*** Opening of SOURCE DOCUMENT ***

Why data matters so much to AI

In traditional programming, humans write the rules. In AI, the data provides the rules — implicitly. A spam filter doesn't get told "emails with the word 'prize' are spam." It reads millions of emails labelled as spam or not spam, and figures out the patterns on its own.

This means the AI system will reflect whatever is in its training data — the good and the bad. Biased data produces biased models. Incomplete data produces models with blind spots. Noisy data produces unreliable models.

Real-world example

Amazon once built an AI hiring tool trained on a decade of historical resumes. The problem: those resumes came mostly from men, because the tech industry had hired mostly men. The AI learned to penalise resumes that included the word "women's" (as in women's chess club) and downgraded graduates of all-women's colleges. Amazon scrapped the tool in 2018.

The data lifecycle

Data doesn't just appear ready to use. It goes through several stages:

  1. Collection — gathering raw data from sensors, forms, scrapers, transactions, surveys, or APIs
  2. Storage — saving it in databases, data warehouses, or data lakes
  3. Cleaning — fixing errors, handling missing values, removing duplicates. Often the most time-consuming step.
  4. Transformation — converting data into a format useful for analysis or model training
  5. Analysis / Training — extracting insights or training a model
  6. Deployment — using the results in a product or decision

Data quality vs data quantity

More data isn't always better. A million poorly labelled images will produce a worse model than a hundred thousand accurately labelled ones. Data quality — accuracy, completeness, consistency, and relevance — matters at least as much as quantity.

That said, scale does matter. Large language models benefit enormously from vast amounts of text. The interplay between quality and quantity is one of the central challenges of building AI systems.

Key insight

"Garbage in, garbage out" is one of the oldest sayings in computing — and it's never been more true than in AI. The best algorithms in the world can't compensate for fundamentally bad data.

Personal data and privacy

Much of the data powering AI is personal — our browsing habits, purchases, health records, location history, and social interactions. This raises important questions about consent, privacy, and who benefits from data collection. We explore these in the Ethics & Society module.

*** Close of SOURCE DOCUMENT ***

PROBLEM TO WORK ON: According to the text on data and AI, which stage of the data lifecycle is often the most time-consuming?

*** Opening of INFORMATION PROVIDED ***

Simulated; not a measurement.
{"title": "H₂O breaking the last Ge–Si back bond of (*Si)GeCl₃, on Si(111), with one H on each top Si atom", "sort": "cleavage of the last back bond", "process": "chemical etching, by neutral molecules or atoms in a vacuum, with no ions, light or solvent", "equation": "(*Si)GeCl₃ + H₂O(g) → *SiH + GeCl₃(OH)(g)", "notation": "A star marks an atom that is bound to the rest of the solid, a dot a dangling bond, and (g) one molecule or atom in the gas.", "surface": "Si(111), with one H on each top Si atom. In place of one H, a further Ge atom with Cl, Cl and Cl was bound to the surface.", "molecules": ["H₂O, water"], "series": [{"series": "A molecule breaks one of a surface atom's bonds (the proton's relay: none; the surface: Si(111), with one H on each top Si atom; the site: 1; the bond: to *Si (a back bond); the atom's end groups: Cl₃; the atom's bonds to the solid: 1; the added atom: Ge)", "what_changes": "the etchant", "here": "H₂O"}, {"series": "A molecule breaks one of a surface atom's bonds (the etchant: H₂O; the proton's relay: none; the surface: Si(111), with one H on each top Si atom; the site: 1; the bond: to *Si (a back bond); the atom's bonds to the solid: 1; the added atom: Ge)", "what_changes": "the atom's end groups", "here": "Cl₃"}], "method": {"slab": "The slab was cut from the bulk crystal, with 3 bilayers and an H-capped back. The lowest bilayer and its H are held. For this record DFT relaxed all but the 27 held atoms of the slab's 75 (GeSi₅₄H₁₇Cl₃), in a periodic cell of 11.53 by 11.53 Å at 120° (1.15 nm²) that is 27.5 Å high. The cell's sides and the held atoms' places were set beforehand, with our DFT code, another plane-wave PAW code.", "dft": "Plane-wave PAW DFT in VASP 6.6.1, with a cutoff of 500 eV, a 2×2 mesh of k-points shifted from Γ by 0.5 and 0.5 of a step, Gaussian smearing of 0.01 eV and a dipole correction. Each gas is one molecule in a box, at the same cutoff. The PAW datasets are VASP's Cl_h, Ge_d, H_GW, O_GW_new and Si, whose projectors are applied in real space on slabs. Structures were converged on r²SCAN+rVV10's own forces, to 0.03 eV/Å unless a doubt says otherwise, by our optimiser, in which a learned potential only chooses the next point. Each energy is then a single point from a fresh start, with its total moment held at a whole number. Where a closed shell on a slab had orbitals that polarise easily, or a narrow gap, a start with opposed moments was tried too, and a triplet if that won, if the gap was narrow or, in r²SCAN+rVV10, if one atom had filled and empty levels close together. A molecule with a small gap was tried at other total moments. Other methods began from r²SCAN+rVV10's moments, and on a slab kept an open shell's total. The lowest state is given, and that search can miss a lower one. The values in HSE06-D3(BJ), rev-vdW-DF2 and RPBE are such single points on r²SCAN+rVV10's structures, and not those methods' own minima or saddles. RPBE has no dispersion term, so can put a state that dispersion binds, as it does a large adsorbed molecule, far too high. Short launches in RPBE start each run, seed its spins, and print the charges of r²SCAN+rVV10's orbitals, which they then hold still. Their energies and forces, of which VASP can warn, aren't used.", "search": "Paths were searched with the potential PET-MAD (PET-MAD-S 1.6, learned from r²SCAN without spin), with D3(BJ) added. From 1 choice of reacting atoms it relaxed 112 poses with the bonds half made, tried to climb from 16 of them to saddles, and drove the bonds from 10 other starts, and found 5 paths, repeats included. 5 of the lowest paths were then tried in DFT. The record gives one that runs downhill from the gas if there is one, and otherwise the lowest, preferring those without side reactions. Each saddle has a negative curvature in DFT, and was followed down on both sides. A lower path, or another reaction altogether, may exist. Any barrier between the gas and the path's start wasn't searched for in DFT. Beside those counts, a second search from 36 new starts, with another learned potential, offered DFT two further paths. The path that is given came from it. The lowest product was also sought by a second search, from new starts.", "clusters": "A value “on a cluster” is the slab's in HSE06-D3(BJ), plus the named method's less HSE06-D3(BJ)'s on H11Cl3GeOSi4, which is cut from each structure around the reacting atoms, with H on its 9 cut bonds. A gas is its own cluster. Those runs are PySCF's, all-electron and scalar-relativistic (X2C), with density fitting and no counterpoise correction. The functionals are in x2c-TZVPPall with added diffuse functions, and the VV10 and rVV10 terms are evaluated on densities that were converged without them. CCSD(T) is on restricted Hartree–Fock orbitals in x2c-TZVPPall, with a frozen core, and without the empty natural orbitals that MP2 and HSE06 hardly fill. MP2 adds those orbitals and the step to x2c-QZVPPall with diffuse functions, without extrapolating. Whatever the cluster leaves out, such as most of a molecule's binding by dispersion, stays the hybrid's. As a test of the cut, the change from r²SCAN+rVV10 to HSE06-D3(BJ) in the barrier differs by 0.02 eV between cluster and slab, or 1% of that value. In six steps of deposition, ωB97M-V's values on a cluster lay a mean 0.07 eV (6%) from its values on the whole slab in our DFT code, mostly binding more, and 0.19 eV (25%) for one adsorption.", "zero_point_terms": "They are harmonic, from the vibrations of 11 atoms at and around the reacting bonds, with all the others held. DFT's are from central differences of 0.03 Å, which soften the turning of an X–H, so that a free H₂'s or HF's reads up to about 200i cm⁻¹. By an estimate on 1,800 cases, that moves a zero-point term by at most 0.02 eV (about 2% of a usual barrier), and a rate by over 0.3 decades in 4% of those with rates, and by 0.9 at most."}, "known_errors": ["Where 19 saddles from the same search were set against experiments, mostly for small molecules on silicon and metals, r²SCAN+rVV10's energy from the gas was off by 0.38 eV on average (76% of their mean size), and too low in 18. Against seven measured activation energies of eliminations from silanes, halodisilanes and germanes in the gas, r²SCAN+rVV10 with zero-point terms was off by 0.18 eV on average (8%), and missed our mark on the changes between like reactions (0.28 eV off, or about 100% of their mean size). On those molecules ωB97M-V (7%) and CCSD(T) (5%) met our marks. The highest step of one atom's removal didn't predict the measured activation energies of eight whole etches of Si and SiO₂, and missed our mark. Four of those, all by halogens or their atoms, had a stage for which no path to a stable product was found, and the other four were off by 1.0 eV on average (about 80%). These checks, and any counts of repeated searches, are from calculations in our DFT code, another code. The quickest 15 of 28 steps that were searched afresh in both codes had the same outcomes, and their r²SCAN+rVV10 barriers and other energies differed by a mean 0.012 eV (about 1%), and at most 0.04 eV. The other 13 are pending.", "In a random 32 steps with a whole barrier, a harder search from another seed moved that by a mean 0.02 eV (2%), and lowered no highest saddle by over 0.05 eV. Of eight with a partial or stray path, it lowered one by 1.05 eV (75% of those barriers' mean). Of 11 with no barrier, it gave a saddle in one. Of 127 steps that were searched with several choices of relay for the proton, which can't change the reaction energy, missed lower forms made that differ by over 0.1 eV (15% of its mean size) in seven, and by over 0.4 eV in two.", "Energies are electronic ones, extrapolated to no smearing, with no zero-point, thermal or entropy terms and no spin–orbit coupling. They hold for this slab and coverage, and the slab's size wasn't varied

*** Close of INFORMATION PROVIDED ***

WRITTEN ANSWER: Cleaning